Impact on forms P11D and PSA

Employers pay Class 1A NICs on most taxable benefits reported on form P11D and Class 1B NICs on benefits included in the annual PSA computation. Following the in-year changes to NICs rates, it has been announced that a blended rate of 14.53% employer Class 1A and Class 1B NICs will apply for the whole of the 2022/23 tax year.

Impact on taxable termination payments subject to ‘real time’ Class 1A NICs

Employer only Class 1A NICs on relevant termination payments exceeding £30,000 are due at the rate applicable at the time of the actual payment, not the termination date if earlier. On this basis, payments made up to and including 5 November 2022 are subject to real time Class 1A NICs at 15.05% and those made from 6 November to 5 April 2023 are subject to real time Class 1A NICs at 13.8%. 

Impact on payments to statutory directors including non-executive directors

Whilst statutory directors may be paid a regular salary each month, their earnings for NICs purposes must be calculated on an annual earnings basis. In practice, many employers calculate NICs for directors based on their pay for the pay period (eg monthly) in the normal way, and simply reconcile the amount paid at the end of the tax year on an annual earnings period basis.

For the 2022/23 tax year, it has been announced that blended rates of NICs of 12.73% and 2.73% for directors’ employee Class 1 NICs, and 14.53% for the employer’s Class 1 NICs will apply for the whole year. This will result in some anomalies, for example where NICs on payments to directors in the period from 6 April 2022 to 5 November 2022 have already been calculated at the higher rates of 13.25% and 3.25% for employee NICs and 15.05% for employer NICs. As yet no announcement has been made as to how this differential will be addressed, but in cases where bonuses have been paid in the period from 6 April 2022 to 5 November 2022 this could result in a sizeable overpayment of Class 1 NICs in that period.

Timing issues for the change of rates from 6 November 2022

HMRC has acknowledged that some employers may have been unable to update their payroll software by 6 November 2022, meaning that employees may not benefit immediately from the in-year reduction in NICs rates. It is important for employers to check whether or not their November 2022 payroll will reflect the changes – if not, communication of this to employees, ideally before the first affected payroll run, is recommended to manage expectations.

Where the software update has not been done in time for November 2022 payroll processing, employees should still receive the benefit retrospectively once updates have been applied.
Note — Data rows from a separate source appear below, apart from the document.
Relaxed structures: CuGe2SnO5

A uniaxial stress strained CuGe2SnO5 along [1-100]. Positive strain is tensile. Indices refer to the conventional cell of the ordered crystal (P3m1). The atoms and the rest of the lattice relaxed, so that the only stress is the imposed one.

CuGe2SnO5 (P3m1), -0.75% uniaxial strain along [1-100], relaxed in rev-vdW-DF2 (VASP):
{"group": "Cm", "cell": {"a": 5.455, "b": 3.187, "c": 15.252, "beta": 90.37}, "sites": [["Cu", "2a", 0.4951, 0.5, 0.6058], ["Ge", "2a", 0.1677, 0.5, 0.091], ["Ge", "2a", 0.3395, 0, 0.8377], ["O", "2a", 0.1662, 0.5, 0.4201], ["O", "2a", 0.1713, 0.5, 0.7771], ["O", "2a", 0.3305, 0, 0.6018], ["O", "2a", 0.3315, 0, 0.2835], ["O", "2a", 0.4992, 0.5, 0.0299], ["Sn", "2a", 0.499, 0.5, 0.353]]}

CuGe2SnO5 (P3m1), +0.75% uniaxial strain along [1-100], relaxed in rev-vdW-DF2 (VASP):
{"group": "Cm", "cell": {"a": 5.537, "b": 3.162, "c": 15.19, "beta": 90.34}, "sites": [["Cu", "2a", 0.4954, 0.5, 0.6059], ["Ge", "2a", 0.1732, 0.5, 0.8377], ["Ge", "2a", 0.3347, 0, 0.091], ["O", "2a", 0.1639, 0.5, 0.6021], ["O", "2a", 0.1643, 0.5, 0.2833], ["O", "2a", 0.3326, 0, 0.4198], ["O", "2a", 0.338, 0, 0.7774], ["O", "2a", 0.4992, 0.5, 0.03], ["Sn", "2a", 0.4986, 0.5, 0.3527]]}

CuGe2SnO5 (P3m1), +1.5% uniaxial strain along [1-100], relaxed in rev-vdW-DF2 (VASP):
{"group": "Cm", "cell": {"a": 5.579, "b": 3.149, "c": 15.152, "beta": 90.6}, "sites": [["Cu", "2a", 0.4879, 0.5, 0.6059], ["Ge", "2a", 0.1791, 0.5, 0.8379], ["Ge", "2a", 0.3384, 0, 0.0909], ["O", "2a", 0.0007, 0, 0.03], ["O", "2a", 0.1582, 0.5, 0.6022], ["O", "2a", 0.1632, 0.5, 0.2831], ["O", "2a", 0.3323, 0, 0.4197], ["O", "2a", 0.3421, 0, 0.7775], ["Sn", "2a", 0.4981, 0.5, 0.3527]]}

CuGe2SnO5 (P3m1), +1.5% uniaxial strain along [1-100], other dimensions held, relaxed in rev-vdW-DF2 (VASP):
{"group": "Cm", "cell": {"a": 5.579, "b": 3.173, "c": 15.231, "beta": 90.0}, "sites": [["Cu", "2a", 0.4927, 0.5, 0.3941], ["Ge", "2a", 0.173, 0.5, 0.1624], ["Ge", "2a", 0.3364, 0, 0.9092], ["O", "2a", 0.0011, 0, 0.9694], ["O", "2a", 0.1619, 0.5, 0.3973], ["O", "2a", 0.1658, 0.5, 0.7165], ["O", "2a", 0.3318, 0, 0.5813], ["O", "2a", 0.3382, 0, 0.222], ["Sn", "2a", 0.499, 0.5, 0.6477]]}

Relaxed structures: NpO2F2

Sheets with different numbers of (0001) layers were taken from layered NpO2F2, stacked as in the bulk. Each sheet stands free in vacuum, and its atoms and in-plane lattice relaxed.

NpO2F2 (R-3m), spin-polarized, relaxed in rev-vdW-DF2 (VASP):
{"group": "R-3m", "cell": {"a": 4.189, "c": 15.251}, "sites": [["F", "6c", 0, 0, 0.3422], ["Np", "3a", 0, 0, 0], ["O", "6c", 0, 0, 0.1164]]}

NpO2F2 (R-3m), spin-polarized, relaxed in r2SCAN+rVV10 (VASP):
{"group": "R-3m", "cell": {"a": 4.162, "c": 14.902}, "sites": [["F", "6c", 0, 0, 0.3345], ["Np", "3a", 0, 0, 0], ["O", "6c", 0, 0, 0.1171]]}

A sheet of NpO2F2 (R-3m), 1 layer, spin-polarized, relaxed in rev-vdW-DF2 (VASP):
5
Lattice="4.1875 0 0 -2.0938 3.6265 0 0 0 16.5515" pbc="T T F"
O 0 0 6.5
Np 0 0 8.276
F 2.094 1.209 8.276
F 0 2.418 8.276
O 0 0 10.052

A sheet of NpO2F2 (R-3m), 1 layer, spin-polarized, relaxed in r2SCAN+rVV10 (VASP):
5
Lattice="4.155 0 0 -2.0775 3.5984 0 0 0 16.5515" pbc="T T F"
O 0 0 6.53
Np 0 0 8.276
F 2.078 1.199 8.276
F 0 2.399 8.276
O 0 0 10.022

A sheet of NpO2F2 (R-3m), 2 layers, spin-polarized, relaxed in rev-vdW-DF2 (VASP):
10
Lattice="4.1881 0 0 -2.0941 3.627 0 0 0 21.6312" pbc="T T F"
O 0 0 6.427
F 0 2.418 8.139
Np 0 0 8.203
F 2.094 1.209 8.276
O 0 0 9.979
O 0 2.418 11.653
F 2.094 1.209 13.355
Np 0 2.418 13.428
F 0 0 13.492
O 0 2.418 15.204

A sheet of NpO2F2 (R-3m), 2 layers, spin-polarized, relaxed in r2SCAN+rVV10 (VASP):
10
Lattice="4.1569 0 0 -2.0784 3.5999 0 0 0 21.6312" pbc="T T F"
O 0 0 6.518
Np 0 0 8.264
F 2.078 1.2 8.272
F 0 2.4 8.262
O 0 0 10.01
O 0 2.4 11.621
F 0 0 13.369
F 2.078 1.2 13.359
Np 0 2.4 13.367
O 0 2.4 15.113

Relaxed structures: Fm-3m YSb(100) on Pnnm CuSe2(101)

2 cells of YSb(100) on 1 of CuSe2(101), with [010] along [010]; the film is strained by +0.9% and +0.1% in the plane and +0.1% along its normal. The learned potential PET-MAD placed the film on the substrate, for up to three pairs of terminations. DFT then relaxed up to 6 Å on each side of the interface, with the rest of the substrate held and the rest of the film rigid, and the same atoms of each slab alone.

The interface (8 Cu, 8 Sb, 16 Se and 8 Y atoms), relaxed in r2SCAN+rVV10:
40
Lattice="6.1953 0 0 0 6.2471 0 0 0 35.84" pbc="T T F"
Se 0.744 2.771 6.823
Se 2.354 5.896 6.827
Cu 0.123 0.475 7.595
Cu 2.972 3.603 7.6
Se 3.843 1.189 7.83
Se 5.45 4.31 7.827
Se 0.748 0.565 9.962
Se 2.347 3.689 9.964
Cu 3.143 1.328 10.367
Cu 6.147 4.447 10.36
Se 5.468 2.075 10.982
Se 3.826 5.199 10.982
Se 2.409 1.479 12.849
Se 0.689 4.604 12.848
Cu 0.015 2.222 13.449
Cu 3.083 5.345 13.449
Se 3.809 2.98 13.947
Se 5.485 6.103 13.947
Se 0.774 2.342 15.888
Se 2.324 5.465 15.888
Cu 3.071 3.117 16.535
Cu 0.027 6.24 16.536
Se 3.825 0.76 16.894
Se 5.468 3.883 16.895
Sb 0.036 0.547 19.507
Sb 3.066 3.671 19.508
Y 3.092 0.539 19.67
Y 0.009 3.662 19.67
Y 6.194 0.527 22.647
Y 3.103 3.651 22.647
Sb 3.105 0.53 22.741
Sb 6.191 3.653 22.741
Sb 0.001 0.53 25.745
Sb 3.099 3.654 25.745
Y 3.099 0.527 25.824
Y 0.001 3.651 25.824
Y 6.193 0.528 28.731
Y 3.096 3.651 28.731
Sb 3.097 0.53 28.976
Sb 0 3.653 28.976

The slab of Pnnm CuSe2(101) alone (8 Cu and 16 Se atoms), relaxed in r2SCAN+rVV10:
24
Lattice="6.1953 0 0 0 6.2471 0 0 0 24" pbc="T T F"
Se 0.744 2.771 6.895
Se 2.354 5.896 6.899
Cu 0.123 0.475 7.667
Cu 2.972 3.603 7.672
Se 3.843 1.189 7.902
Se 5.45 4.31 7.899
Se 0.748 0.565 10.034
Se 2.347 3.689 10.037
Cu 3.143 1.328 10.439
Cu 6.147 4.447 10.432
Se 5.468 2.075 11.055
Se 3.826 5.199 11.055
Se 2.392 1.484 12.933
Se 0.705 4.608 12.932
Cu 0.06 2.251 13.566
Cu 3.037 5.375 13.567
Se 3.833 3.014 13.958
Se 5.46 6.138 13.957
Se 0.742 2.378 16.07
Se 2.356 5.501 16.07
Cu 3.222 3.069 16.335
Cu 6.069 6.192 16.334
Se 3.848 0.786 17.088
Se 5.444 3.91 17.088

The strained slab of Fm-3m YSb(100) alone (8 Sb and 8 Y atoms), relaxed in r2SCAN+rVV10:
16
Lattice="6.1953 0 0 0 6.2471 0 0 0 23.04" pbc="T T F"
Sb 6.194 0.554 6.782
Sb 3.096 3.678 6.782
Y 3.096 0.554 7.015
Y 6.194 3.677 7.015
Y 6.194 0.551 9.931
Y 3.096 3.675 9.931
Sb 3.096 0.551 10.017
Sb 6.194 3.675 10.017
Sb 6.192 0.549 13.025
Sb 3.095 3.672 13.025
Y 3.095 0.545 13.103
Y 6.192 3.669 13.103
Y 6.189 0.546 16.01
Y 3.091 3.67 16.01
Sb 3.093 0.548 16.255
Sb 6.191 3.672 16.255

However, difficulties may arise and will need to be managed on a case-by-case basis, such as where an employee leaves the company before the adjustment has been made.

Technically, where the change could not be made between the last pre and first post 6 November 2022 payroll runs, the RTI return(s) for affected payments will also be incorrect and will need to be amended when the retrospective adjustment is made.

In summary, the changes will put pressure on payroll teams and where changes cannot be made before the first payroll run post 6 November 2022, it is important to communicate this to employees. Further announcements are expected from HMRC in due course in relation to dealing with practical issues such as director NICs overpayments.